Same pland and result with 5.0.76. Note also that in case of many UPDATEs and DELETEs you have to do OPTIMIZE TABLE periodically for optimal performance.
[26 Dec 2008 11:14] Patrick van Bergen
Hello Valeriy,

I just imported the test database once again and ran the testquery, like you did, a few times. Query times were like before: about 45 seconds. I then performed ANALYZE TABLE on both tables involved. This immediately brought down the query time to 0.03 seconds(!)

Since the bugreport I learned that the statistics that MySQL collects on tables can be inefficient.

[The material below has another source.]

With GGA-PBEsol, we obtain for rock-salt MnO in Fm-3m (remark: not the ground state) a DOS within ~0.2 eV of EF of 0.457 states/eV per atom, a mean carrier speed at the Fermi energy of 3.562 10⁵ m/s, an electron spin polarization in an energy window around EF of 42.88 % and a largest on-site spin moment of 4.024 μB. Experimentally, it has an ordered moment of 4.7 μB (rock-salt, for Mn).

These statistics are not only renewed by performing OPTIMIZE TABLE, but also on SHOW TABLE STATUS and SHOW INDEX. MySQL 5.1.17 will even have a property to suppress this statistics renewal (http://dev.mysql.com/doc/refman/5.1/en/innodb-parameters.html#option_mysqld_innodb_stats_o...).

10 minutes later I ran OPTIMIZE TABLE on both tables again, and performance was back to 45 seconds(!)

Could you try this as well, running OPTIMIZE TABLE followed by performing the query, a few times, in your test-environment?

Thanks for taking this time. The issue is still very important to us.
[26 Dec 2008 11:39] Patrick van Bergen
In my previous post I used "ANALYZE TABLE" once. This should say "OPTIMIZE TABLE".